* Work to be completed *
Please answer these from the message on growth below.
(a) What date does its header give?
(b) Which curve is "interestingly no longer" among those called nearly exponential?
(c) What have economists "done an awful lot of work" trying to model?

* Excerpt provided *
Re: Singularity or Holocaust?

Robin Hanson (hanson@econ.Berkeley.EDU)
Fri, 27 Feb 1998 10:35:40 -0800

Anders Sandberg <> writes:
>What we know is that a lot of growth curves are nearly exponential
>(interestingly no longer the population curve, ...
>One of my favorite devices is "exponential change makes differences
>grow exponentially". ...
>There are equalizing forces too. ... are these forces
>enough to keep the differences finite? I doubt it.
>I will try to model this like N coupled differential equations,
>where the solutions Y_n(t) are growing exponentially but linked by
>diffusion terms. Something like
>Y'_n = k*Y_n + l*(sum Y_i - N*m*Y_n) = (k-lmN)Y_n + l*sum Y(i)
>... if the sigmoid theory of technological growth holds, then the
>Powers will reach a point of diminishing returns ...
>everybody eventually reaches the
>same technological ceiling. At this point ordinary economics likely
>takes over again, there is no real point in struggling with each other
>since it is more profitable to wotk together at solving the remaining

I applaud Sanders for trying to grapple with important questions, but
I'd like to remind him and everyone else that none of these questions
are beyond "ordinary economics", and that economists have done an
awful lot of work trying to model economic growth processes.

* Material provided *
[HSE06 hybrid DFT] GaN₃Sr₃ [P6₃/m]: total magnetic moment per atom = 0.00 μ_B/atom
[r2SCAN meta-GGA] LiSb₂ [Fm-3m]: total magnetic moment per atom = 0.00 μ_B/atom
[r2SCAN+rVV10] Cs₂NNbO₂ [Pnma]: total magnetic moment per atom = 0.00 μ_B/atom
[r2SCAN meta-GGA] Ge₅La₂Pd₃ [Ibam]: total magnetic moment per atom = 0.00 μ_B/atom
[DFT (PBEsol)] AgBr₃Cd [R3c]: total magnetic moment per atom = 0.00 μ_B/atom
[r2SCAN meta-GGA] B1 LaSe: total magnetic moment per atom = 0.00 μ_B/atom
[r2SCAN+rVV10] BeCLa₂O [I4mm]: total magnetic moment per atom = 0.00 μ_B/atom
[r2SCAN+rVV10] AuLiNa₂Te₂ [Ibam]: total magnetic moment per atom = 0.00 μ_B/atom
[r2SCAN+rVV10] Ca(OH)I [C2/m]: total magnetic moment per atom = 0.00 μ_B/atom
[rev-vdW-DF2] Br₄Pd [P2/c]: total magnetic moment per atom = 0.00 μ_B/atom
[DFT (PBEsol)] LiMgIrGe [F-43m]: total magnetic moment per atom = 0.00 μ_B/atom
[r2SCAN+rVV10] KSe₄Th [Pmmm]: total magnetic moment per atom = 0.00 μ_B/atom
[DFT (PBE)] Ba₄CdSi₆ [P-6m2]: total magnetic moment per atom = 0.00 μ_B/atom
[r2SCAN meta-GGA] O₃₂V₆Zn₁₇ [P-1]: total magnetic moment per atom = 0.00 μ_B/atom
[r2SCAN+rVV10] Ga₂MgSe₄ [R-3m]: total magnetic moment per atom = 0.00 μ_B/atom
[r2SCAN meta-GGA] CuMnPd₂ [Fm-3m]: total magnetic moment per atom = 1.16 μ_B/atom
[r2SCAN meta-GGA] O₃Re [P6/mmm] (remark: the magnetic order is undecided): total magnetic moment per atom = 0.11 μ_B/atom
[r2SCAN meta-GGA] Na2AuTl [Fm-3m]: total magnetic moment per atom = 0.00 μ_B/atom
[r2SCAN meta-GGA] SrCuSb [P-6m2]: total magnetic moment per atom = 0.00 μ_B/atom
[r2SCAN meta-GGA] InCN2 [R-3m]: total magnetic moment per atom = 0.00 μ_B/atom
[rev-vdW-DF2] F₅Hg₄Sc [Cmmm]: total magnetic moment per atom = 0.00 μ_B/atom
[r2SCAN+rVV10] Ca₃GeS₄ [R3m]: total magnetic moment per atom = 0.00 μ_B/atom
[r2SCAN meta-GGA] B₅BeTh [P4mm]: total magnetic moment per atom = 0.00 μ_B/atom
[r2SCAN meta-GGA] Pt₄Si [P4/nmm]: total magnetic moment per atom = 0.00 μ_B/atom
| Crystal | Case | Method | Remark | Bader charge on As in the ground state [e] | Bader charge on core-ionised As, counting the hole's positive charge [e] |
|---|---|---|---|---|---|
| bare GaAs (110) substrate | surface As atom (bonded to 3 Ga, and to Zn of the adsorbate; 0.2 Å below the adsorbate-free surface's top heavy atom) beside reacted ZnEt2 (split into C2H5Zn (on As) and C2H5 (on Ga)), coverage 0.74 per nm² | r2SCAN on r2SCAN+rVV10 geometries | other products may be lower | -0.75 | -0.78 |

Formula, Space group, Method, Site moments (Ag) [μB]
monoclinic Ag1 Ca2 Cs3 F9, "C2/m, No. 12", r2SCAN, 0.59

First-principles data

Formula & Symmetry & Case & Method & Remark & Result \\
\hline
(1 1 0)-oriented AuCu4 surface & I4/m, #87 & 4.1 Å film & r²SCAN+SOC & - & electronic DOS in a window of about ±0.2 eV centered on the Fermi energy 0.268 states/eV per atom \\
(1 1 0)-oriented CoNi2Cu surface & P4/mmm, #123 & 3.5 Å film & HSE12s & doubtful: the cells may be in different spin or electronic states, so their differences needn't come from the stated change & electronic DOS in a window of about ±0.2 eV centered on the Fermi energy 0.168 states/eV per atom; electron spin polarization in an energy window around EF -3.79 %; maximum atom-resolved spin moment 2.471 Bohr magnetons \\
Ti2RuB2 & P4/mbm & (100) surface, 8.7 Å film & DFT-r2SCAN & - & electronic DOS in a window of about ±0.2 eV centered on the Fermi energy 0.696 states/eV per atom \\
LaPdSn2 & Cmcm, #63 & - & DFT-r2SCAN & - & electronic DOS in a window of about ±0.2 eV centered on the Fermi energy 0.419 states/eV per atom \\
Ga2SnBi2 & I4/mmm & (101) surface, 3.7 Å film & PBEsol+D3 & doubtful & electronic DOS in a window of about ±0.2 eV centered on the Fermi energy 0.637 states/eV per atom \\
(0 0 1)-oriented V3Ru surface & Cmcm, #63 & 6.3 Å film & DFT-HSE06 & - & electronic DOS in a window of about ±0.2 eV centered on the Fermi energy 0.842 states/eV per atom \\
VHf2TaC4 & R-3m, #166 & - & DFT-PBEsol & - & electronic DOS in a window of about ±0.2 eV centered on the Fermi energy 0.325 states/eV per atom; G_VRH 208.4 GPa; VRH Young's modulus 503.3 GPa; elastic stiffness coefficient c11 555.3 GPa; elastic stiffness coefficient c12 138.0 GPa; elastic stiffness coefficient c13 166.5 GPa \\
(1 1 0)-oriented Zr5In3 surface & Fmmm, #69 & 5.1 Å film & HSE12 & - & electronic DOS in a window of about ±0.2 eV centered on the Fermi energy 0.659 states/eV per atom \\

* Completed exercise *
(a) Fri, 27 Feb 1998
(b) The population curve
(c) Economic growth processes